Re: Java vs. Perl file I/O benchmarks; valid test?
by simon.proctor (Vicar) on Feb 28, 2002 at 20:12 UTC
    Assuming the files aren't too big you could have also done this:
    UNTESTED
    use strict; use warnings; my $data; open(FILE,"<yourfile") || die "oops $!"; { local $/ = undef; $data = <FILE>; } close(FILE); open(FILE2,">file2"); print FILE2 $data; close(FILE2);
    I program in Java as well and I can tell you it will nearly always be slower for most things. Note the nearly and most. I'm sure a threaded program in Java would give Perl a run for its money.

    However, thats life, thats programming, live with it. Personally I hate these kind of comparisons. People seem to forget theres fast.... and theres fast enough. If you can code a program quickly (3 days say) and its only 10% slower than a program that takes 3 weeks to build then frankly you could build it, run it and go home before the other one is done.

    Of course maintainability, scalability and coding standards are all factors and they should be factored into the build times too. Something that in my experience people forget.

    Just my little rant :P.
Re: Java vs. Perl file I/O benchmarks; valid test?
by steves (Curate) on Mar 01, 2002 at 10:09 UTC

    You might also be interested in this recent article discussing natively compiled Java.

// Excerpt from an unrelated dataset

0.6667, 0.2228], ["N", 0.3333, 1.0, 0.2228], ["N", 0.1667, 0.1667, 0.2228], ["N", 0.3333, 0.5, 0.2228], ["N", 0.5, 0.8333, 0.2228], ["N", 0.5, 0.3333, 0.2228], ["N", 0.6667, 0.6667, 0.2228], ["N", 0.8333, 1.0, 0.2228], ["N", 0.6667, 0.1667, 0.2228], ["N", 0.8333, 0.5, 0.2228], ["N", 0.0, 0.8333, 0.2228], ["N", 1.0, 0.3333, 0.2228], ["H", 0.3333, 1.0, 0.2434], ["H", 0.1667, 0.1667, 0.2434], ["H", 0.3333, 0.5, 0.2434], ["H", 0.5, 0.8333, 0.2434], ["H", 0.6667, 0.6667, 0.2434], ["H", 0.6667, 0.1667, 0.2434], ["H", 0.8333, 0.5, 0.2434], ["H", 0.0, 0.8333, 0.2434], ["H", 1.0, 0.3333, 0.2434], ["O", 0.1785, 0.2882, 0.7031], ["O", 0.6299, 0.4484, 0.8233], ["O", 0.2964, 0.1177, 0.6954], ["O", 0.5641, 0.4859, 0.6023], ["Ge", 0.6563, 0.6423, 0.6192], ["O", 0.8008, 0.9784, 0.8372], ["O", 0.936, 0.9234, 0.9663], ["O", 0.9043, 0.8935, 0.7897], ["Al", 0.7279, 0.9793, 0.7361], ["O", 0.6296, 0.7728, 0.6064], ["O", 0.3876, 0.2301, 0.9049], ["O", 0.2564, 0.5637, 0.697], ["O", 0.1648, 0.3365, 0.9635], ["O", 0.593, 0.6187, 0.7087], ["Ge", 0.5112, 0.495, 0.908], ["Ge", 0.5606, 0.3744, 0.855], ["Ge", 0.6711, 0.6699, 0.7404], ["Ge", 0.8511, 0.4428, 0.6831], ["Ge", 0.1817, 0.6741, 0.6937], ["Ge", 0.3055, 0.2432, 0.9342], ["Ge", 0.539, 0.3618, 0.7688], ["O", 0.8561, 0.7537, 0.7401], ["Ge", 0.9436, 0.894, 0.6242], ["O", 0.2038, 0.7009, 0.6557], ["Ge", 0.7881, 0.0487, 0.629], ["O", 0.2671, 0.8611, 0.6963], ["O", 0.0588, 0.5239, 0.9649], ["O", 0.0466, 0.8159, 0.9209], ["O", 0.605, 0.7793, 0.8031], ["O", 0.5126, 0.0381, 0.9649], ["O", 0.711, 0.4604, 0.6948], ["O", 0.5159, 0.4844, 0.8729], ["O", 0.618, 0.2766, 0.7815], ["Ge", 0.1996, 0.6008, 0.6286], ["O", 0.1952, 0.9317, 0.968], ["Ge", 0.9458, 0.7814, 0.771], ["O", 0.5938, 0.016, 0.8084], ["O", 0.3174, 0.4453, 0.747], ["O", 0.9092, 0.5255, 0.8364], ["Ge", 0.1796, 0.4876, 0.95], ["O", 0.3697, 0.0005, 0.7433], ["O", 0.7733, 0.2195, 0.8389], ["Al", 0.6774, 0.1626, 0.7837], ["O", 0.6916, 0.984, 0.7027], ["O", 0.9724, 0.3938, 0.8767], ["Ge", 0.0716, 0.9371, 0.9466], ["O", 0.4466, 0.8306, 0.9199], ["O", 0.0416, 0.3806, 0.738], ["O", 0.8759, 0.6202, 0.7879], ["O", 0.1248, 0.8456, 0.7695], ["O", 0.9988, 0.0251, 0.6005], ["O", 0.444, 0.3893, 0.6712], ["Ge", 0.3359, 0.1296, 0.7327], ["Ge", 0.2579, 0.8243, 0.7541], ["O", 0.3518, 0.9734, 0.8936], ["Ge", 0.5075, 0.7422, 0.9397], ["O", 0.6202, 0.5434, 0.7655], ["O", 0.3826, 0.2499, 0.9651], ["O", 0.8325, 0.6316, 0.9631], ["Al", 0.3281, 0.1145, 0.8781], ["Ge", 0.775, 0.4926, 0.9415], ["O", 0.3516, 0.6367, 0.9615], ["O", 0.6318, 0.8033, 0.7494], ["O", 0.8409, 0.4308, 0.6485], ["O", 0.625, 0.4553, 0.9247], ["Ge", 0.3692, 0.012, 0.6791], ["O", 0.0866, 0.9102, 0.6416], ["O", 0.8401, 0.9389, 0.6445], ["O", 0.1544, 0.9802, 0.8723], ["Ge", 0.779, 0.8436, 0.8155], ["O", 0.6964, 0.3721, 0.8736], ["Ge", 0.2773, 0.2619, 0.68], ["O", 0.5667, 0.6703, 0.9157], ["Ge", 0.6823, 0.0389, 0.8399], ["Ge", 0.5126, 0.9765, 0.8995], ["O", 0.3769, 0.0223, 0.6447], ["Ge", 0.969, 0.2431, 0.762], ["Ge", 0.6077, 0.5233, 0.682], ["O", 0.8951, 0.4949, 0.9192], ["O", 0.7053, 0.3313, 0.9618], ["Ge", 0.2409, 0.9725, 0.6215], ["O", 0.5355, 0.1182, 0.6918], ["O", 0.0405, 0.5103, 0.6068], ["O", 0.8436, 0.7214, 0.6078], ["O", 0.8186, 0.1615, 0.9628], ["O", 0.6841, 0.0822, 0.6504], ["O", 0.1937, 0.6854, 0.7325], ["O", 0.6369, 0.8359, 0.9624], ["Ge", 0.2519, 0.293, 0.7676], ["O", 0.1036, 0.2638, 0.7843], ["O", 0.7781, 0.3065, 0.5948], ["Ge", 0.8055, 0.581, 0.82], ["O", 0.855, 0.2567, 0.7832], ["O",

Re: Java vs. Perl file I/O benchmarks; valid test?
by danboo (Beadle) on Feb 28, 2002 at 21:07 UTC
    I wonder if the new capabilities of the newly released JDK 1.4 would affect the outcome. It now supports memory mapped I/O. See the 'java.nio.*' package.

    Cheers,

    - danboo

      Ok, i whipped up a version using JDK 1.4 and the java.nio package. It's faster than either of the other versions on my system.

      [danboo@danboo 04:37pm ~/java]$ java X ten_meg_file__2.txt out__2 Time = 492 Buf Time = 432 [danboo@danboo 04:37pm ~/java]$ perl X.pl ten_meg_file__2.txt out__2 0.192673087120056 Seconds Elapsed. [danboo@danboo 04:37pm ~/java]$ java X2 ten_meg_file__2.txt out__2 Time = 128
      Source for X2.java:
      import java.io.*; import java.nio.*; import java.nio.channels.*; public class X2 { public static void main (String [] args) { try { long l = System.currentTimeMillis(); FileInputStream input = new FileInputStream(args[0]); FileOutputStream output = new FileOutputStream(args[1]); FileChannel inputChannel = input.getChannel(); FileChannel outputChannel = output.getChannel(); int inputLength = (int) inputChannel.size(); MappedByteBuffer buffer = inputChannel.map(FileChannel.MapMode.R +EAD_ONLY, 0, inputLength); outputChannel.write(buffer); System.out.println("Time = "+ (System.currentTimeMillis()-l)); } catch (Exception e) { e.printStackTrace(); } } }
      Note: This is my first time using the new 'java.nio' package for memory mapped file operations. There may be better ways to do it. I don't necessarily believe these tests are accurate.

      Cheers

      - danboo

      For those who are interested look at the java.nio.channel for a comparison. The reading on the FileChannel class is interesting as it covers this specific topic.

      It does some quite nice things with optimising access to large files. However as I have only just downloaded it I couldn't say if its great or quicker than Perl even. Not that I really mind either way :)
(tye)Re: Java vs. Perl file I/O benchmarks; valid test?
by tye (Sage) on Mar 01, 2002 at 17:20 UTC

    Note that on some platforms Perl's I/O is faster than C's buffered I/O (about twice as fast) which probably means it will be faster than Java's I/O. On other platforms, Perl's buffered I/O is about 1/2 as fast as C's buffered I/O. Linux is one of the platforms were Perl's I/O is slow.

    If "perl -V" reports "d_stdstdio=define", then Perl's I/O is probably fast on your platform.

    So your friend picked one of the things that Perl can be very fast at because Perl does really scary hacks to make I/O fast but only on platforms where the Configure tests show that those scary hacks actually work.

            - tye (but my friends call me "Tye")
Re: Java vs. Perl file I/O benchmarks; valid test?
by perrin (Chancellor) on Feb 28, 2002 at 19:54 UTC
    Frankly, your co-worker is an idiot. Obviously Perl will be faster at this because it doesn't have all that OO baggage as a requirement for a simple program like this. Simpler is usually equal to faster, and this is a case where the perl code to do the job is MUCH simpler.